How many people have read Siever's post?
http://lists.freedesktop.org/archives/systemd-devel/2012-July/006065.html
> We promised to keep udev properly *running* as standalone, we never
> told that it can be *build* standalone. And that still stands.
> 
> We never claimed, that all the surrounding things like documentation
> always fully match, if only udev is picked out of systemd.
> 
> I would welcome if people stop reading that "promise" into the
> announcement, it just wasn't written there.

  You (the former udev maintainer) are saying that a standalone udev
*WITHOUT SYSTEMD* will always be possible.  The current maintainer is
saying that isn't necessarily true.  Who do you expect me to believe?

  You also wrote...

> And is something that small really worth ripping tons of code out of
> a working udev, causing major regressions on people's boxes (and yes,
> it is a regression to slow my boot time down and cause hundreds of
> more processes to be spawned before booting is finished.)

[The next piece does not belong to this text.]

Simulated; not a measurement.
{"formula": "LiZn2V3O8", "space_group": "C2/c", "property": "electric field gradients and quadrupole couplings", "method": {"name": "r²SCAN+U (U = 1 eV on V)", "program": "dft", "known_error": "In our tests on 74 crystals, none a known magnet or with a U, 83 quadrupole couplings lay typically 10% from the measured ones, but small ones can be far off, and in four salts with nearly degenerate d orbitals Fe's Mössbauer splittings were mostly 1.6 to 3 times too large."}, "notes": ["The gradients are for atoms at rest. Vzz is the tensor's principal value of largest size. A coupling is the size of eQVzz/h, for the isotope's tabulated quadrupole moment Q (Stone, IAEA, INDC(NDS)-0833, 2021). A site's number counts its element's sites in the structure's order.", "The gradients are those of the magnetic state, whose order, uneven filling of the orbitals or slight distortion can give a site a gradient or an asymmetry that the structure's symmetry forbids. Where it makes a site's atoms differ, the largest is given. An NQR line leaves out the hyperfine field of that order, which would split it.", "The remaining notes are on the crystal's structure and ground state.", "In our tests on oxides, the gap in r²SCAN with a U missed measured ones by 0.5 eV on average, and was about as often too wide as too narrow.", "r²SCAN+U can choose the wrong magnetic order, or give one to a crystal that really has none."], "caution": "Some of these results are doubtful; see the notes after them.", "values": {"sites": {"Li": {"Vzz_1e21_V_per_m2": 0.043, "asymmetry": 0.83, "isotope": "7Li", "quadrupole_coupling_size_MHz": 0.041, "highest_NQR_line_MHz": 0.023}, "Zn": {"Vzz_1e21_V_per_m2": -1.6, "asymmetry": 0.72, "isotope": "67Zn", "quadrupole_coupling_size_MHz": 4.72, "highest_NQR_line_MHz": 1.31}, "V1": {"Vzz_1e21_V_per_m2": -5.24, "asymmetry": 0.55, "Vzz_axis": "at 72° to its shortest bond (to O)", "isotope": "51V", "quadrupole_coupling_size_MHz": 6.59, "highest_NQR_line_MHz": 1.37}, "V2": {"Vzz_1e21_V_per_m2": 5.63, "asymmetry": 0.99, "isotope": "51V", "quadrupole_coupling_size_MHz": 7.07, "highest_NQR_line_MHz": 1.36}, "O1": {"Vzz_1e21_V_per_m2": 1.96, "asymmetry": 0.37, "isotope": "17O", "quadrupole_coupling_size_MHz": 1.21, "highest_NQR_line_MHz": 0.354}, "O2": {"Vzz_1e21_V_per_m2": -3.11, "asymmetry": 0.86, "isotope": "17O", "quadrupole_coupling_size_MHz": 1.93, "highest_NQR_line_MHz": 0.521}, "O3": {"Vzz_1e21_V_per_m2": -2.96, "asymmetry": 0.98, "isotope": "17O", "quadrupole_coupling_size_MHz": 1.83, "highest_NQR_line_MHz": 0.487}, "O4": {"Vzz_1e21_V_per_m2": 3.09, "asymmetry": 0.72, "isotope": "17O", "quadrupole_coupling_size_MHz": 1.91, "highest_NQR_line_MHz": 0.53}}}, "structure": {"cell": {"a": 10.148, "b": 5.897, "c": 10.09, "beta": 108.67}, "sites": [["Li", "4e", 0, 0.7445, 0.25], ["Zn", "8f", 0.0686, 0.25, 0.4397], ["V", "4c", 0.25, 0.25, 0], ["V", "8f", 0.2496, 0.4916, 0.2476], ["O", "8f", 0.1353, 0.2444, 0.1355], ["O", "8f", 0.1399, 0.0176, 0.8697], ["O", "8f", 0.1409, 0.2561, 0.6415], ["O", "8f", 0.1435, 0.4859, 0.8711]], "relaxed_in": "r²SCAN+U (U = 1 eV on V)", "starting_structure": "a calculated one from the Materials Project"}, "ground_state": {"method": "r²SCAN+U", "program": "dft", "energy_above_hull_meV_per_atom": 15, "magnetic_order": "antiferromagnetic", "kind_of_order_is_decided_in_this_method": false}, "notes_on_the_results": {"notes": ["By Löwdin's projections, V1's d orbitals hold 3.28 electrons, and dxy + dx²−y² − (dxz + dyz)/2 − dz² is −0.50, with z along the axis of Vzz; V2's d orbitals hold 3.16 electrons, and dxy + dx²−y² − (dxz + dyz)/2 − dz² is +0.51, with z along the axis of Vzz. These counts move charge from anions to cations, so they compare only between sites with like neighbours, and to about 0.03 electron. A positive imbalance makes Vzz more positive, but uneven p orbitals, which aren't counted, often outweigh it.", "Where the asymmetry is near 1, Vzz's sign and axis say little.", "The remaining notes are on the crystal's structure and ground state.", "The crystal's relaxation began in space group P1 with 28 atoms in the primitive cell, and ended within 0.03 Å of the higher symmetry of space group C2/c.", "The magnetic order is undecided, since the lowest states are too close to rank with confidence.", "The gap depends on the order: in r²SCAN+U and on the same k-points, another state, with a net moment of 4.0 μB per formula unit, has a gap that is 0.13 eV narrower.", "Against the structure on which the magnetic orders were first compared, the lowest one's relaxation shifts atoms by up to 0.11 Å.", "The electrons with a U may settle in several states, and this is the lowest that a search found in this cell."]}, "run_times": {"this_property": ["r²SCAN+U single point with electric field gradients (28 atoms, 168 k-points, spin-polarised): 79 s on 16 vCPUs (AMD EPYC).", "r²SCAN+U single point (28 atoms, 168 k-points, spin-polarised): 3.4 min on 16 vCPUs (Intel Xeon).", "Together these used 75 vCPU-minutes."]}}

35.4], [-10.13, 4.91, 35.42], [-12.18, 3.52, 33.92], [-12.18, 0.74, 33.92], [-10.13, 4.93, 32.5], [-10.13, 2.14, 32.54], [-12.22, 0.74, 30.97], [-12.21, 3.54, 31.0], [-10.15, 2.2, 29.75], [-10.18, 4.95, 29.56], [-11.62, 3.57, 27.62], [-11.96, 0.68, 27.95]], "relaxed_positions_A": [[-6.05, 4.93, 6.51], [-7.65, 2.15, 6.51], [-8.21, 5.54, 7.15], [-10.97, 2.76, 7.16], [-10.38, 0.6, 7.74], [-8.8, 3.38, 7.74], [-7.64, 0.61, 10.25], [-6.06, 3.39, 10.25], [-10.96, 0.0, 10.86], [-8.22, 2.78, 10.86], [-8.79, 4.95, 11.47], [-10.39, 2.17, 11.47], [-6.05, 4.95, 14.01], [-7.65, 2.17, 14.01], [-8.22, 0.0, 14.63], [-10.96, 2.78, 14.63], [-10.39, 0.61, 15.24], [-8.79, 3.39, 15.24], [-7.65, 0.61, 17.78], [-6.05, 3.39, 17.78], [-10.96, 0.0, 18.4], [-8.22, 2.78, 18.4], [-8.79, 4.95, 19.02], [-10.39, 2.17, 19.02], [-6.05, 4.95, 21.55], [-7.65, 2.17, 21.55], [-8.22, 5.56, 22.22], [-10.97, 2.77, 22.21], [-10.41, 0.6, 22.86], [-8.8, 3.38, 22.81], [-7.44, 0.62, 24.95], [-5.89, 3.43, 24.9], [-10.79, 0.12, 25.55], [-8.0, 2.8, 25.57], [-8.63, 4.94, 26.22], [-9.82, 2.04, 26.97], [-0.57, 4.93, 6.51], [-2.17, 2.15, 6.51], [-2.73, 5.54, 7.15], [-5.49, 2.76, 7.16], [-4.9, 0.6, 7.74], [-3.32, 3.38, 7.74], [-2.16, 0.61, 10.25], [-0.58, 3.39, 10.25], [-5.48, 0.0, 10.86], [-2.74, 2.78, 10.86], [-3.31, 4.95, 11.47], [-4.91, 2.17, 11.47], [-0.57, 4.95, 14.01], [-2.17, 2.17, 14.01], [-2.74, 0.0, 14.63], [-5.48, 2.78, 14.63], [-4.91, 0.61, 15.24], [-3.31, 3.39, 15.24], [-2.17, 0.61, 17.78], [-0.57, 3.39, 17.78], [-5.48, 0.0, 18.4], [-2.74, 2.78, 18.4], [-3.31, 4.95, 19.02], [-4.91, 2.17, 19.02], [-0.57, 4.95, 21.55], [-2.17, 2.17, 21.55], [-2.72, 0.01, 22.18], [-5.5, 2.79, 22.19], [-4.89, 0.62, 22.74], [-3.32, 3.39, 22.76], [-2.22, 0.62, 24.93], [-0.6, 3.34, 24.98], [-5.38, 5.52, 25.71], [-2.71, 2.75, 25.71], [-3.26, 4.9, 26.44], [-4.77, 2.04, 26.66], [-11.53, 4.93, 6.51], [-13.13, 2.15, 6.51], [-13.69, 5.54, 7.15], [-0.01, 2.76, 7.16], [-15.86, 0.6, 7.74], [-14.28, 3.38, 7.74], [-13.12, 0.61, 10.25], [-11.54, 3.39, 10.25], [0.0, 0.0, 10.86], [-13.7, 2.78, 10.86], [-14.27, 4.95, 11.47], [-15.87, 2.17, 11.47], [-11.53, 4.95, 14.01], [-13.13, 2.17, 14.01], [-13.7, 0.0, 14.63], [0.0, 2.78, 14.63], [-15.87, 0.61, 15.24], [-14.27, 3.39, 15.24], [-13.13, 0.61, 17.78], [-11.53, 3.39, 17.78], [0.0, 0.0, 18.4], [-13.7, 2.78, 18.4], [-14.27, 4.95, 19.02], [-15.87, 2.17, 19.02], [-11.53, 4.95, 21.55], [-13.13, 2.17, 21.55], [-13.7, 5.55, 22.16], [-0.01, 2.78, 22.21], [-15.85, 0.6, 22.8], [-14.26, 3.39, 22.81], [-12.96, 0.74, 25.93], [-11.69, 3.52, 25.35], [-0.11, 5.52, 25.64], [-13.81, 2.84, 26.02], [-14.74, 4.76, 26.99], [-15.99, 2.09, 26.52], [-14.25, 4.88, 38.32], [-14.25, 2.09, 38.25], [-16.31, 0.68, 36.94], [-16.31, 3.5, 36.94],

  Some people are finding firmware drivers not loading, and the cards  
not functioning.  Don't you consider that a regression?  Seiver's
response is basically the same as for people with separate /usr; telling
them that they have to re-write their drivers to accomadate the "new and
improved" udev.  And people whose drivers don't fail entirely now get a
60-second delay while udev times out before loading the firmware in
another manner.  Those people have seen their bootup times increased by
a full minute.  Do you not consider that a regression?

> As I posted elsewhere, working on a project based on "hate" only lasts
> so long.  I should know, that's the reason I started udev in the first
> place over 9 years ago.

  The Xfree86 people generated a lot of hate, just like Sievers and
Poettering.  Xorg hasn't burned out yet.

> You need to have a real solid goal in place in order to be able to keep
> this up in the long-run.  Otherwise you are going to burn yourself out,
> and end up alienating a lot of people along the way.

  Howsabout a standalone udev, with no dependancies on systemd, and it
won't break people's systems?

-- 
Walter Dnes <waltd...@waltdnes.org>
We are apparently better off trying to avoid udev like the plague.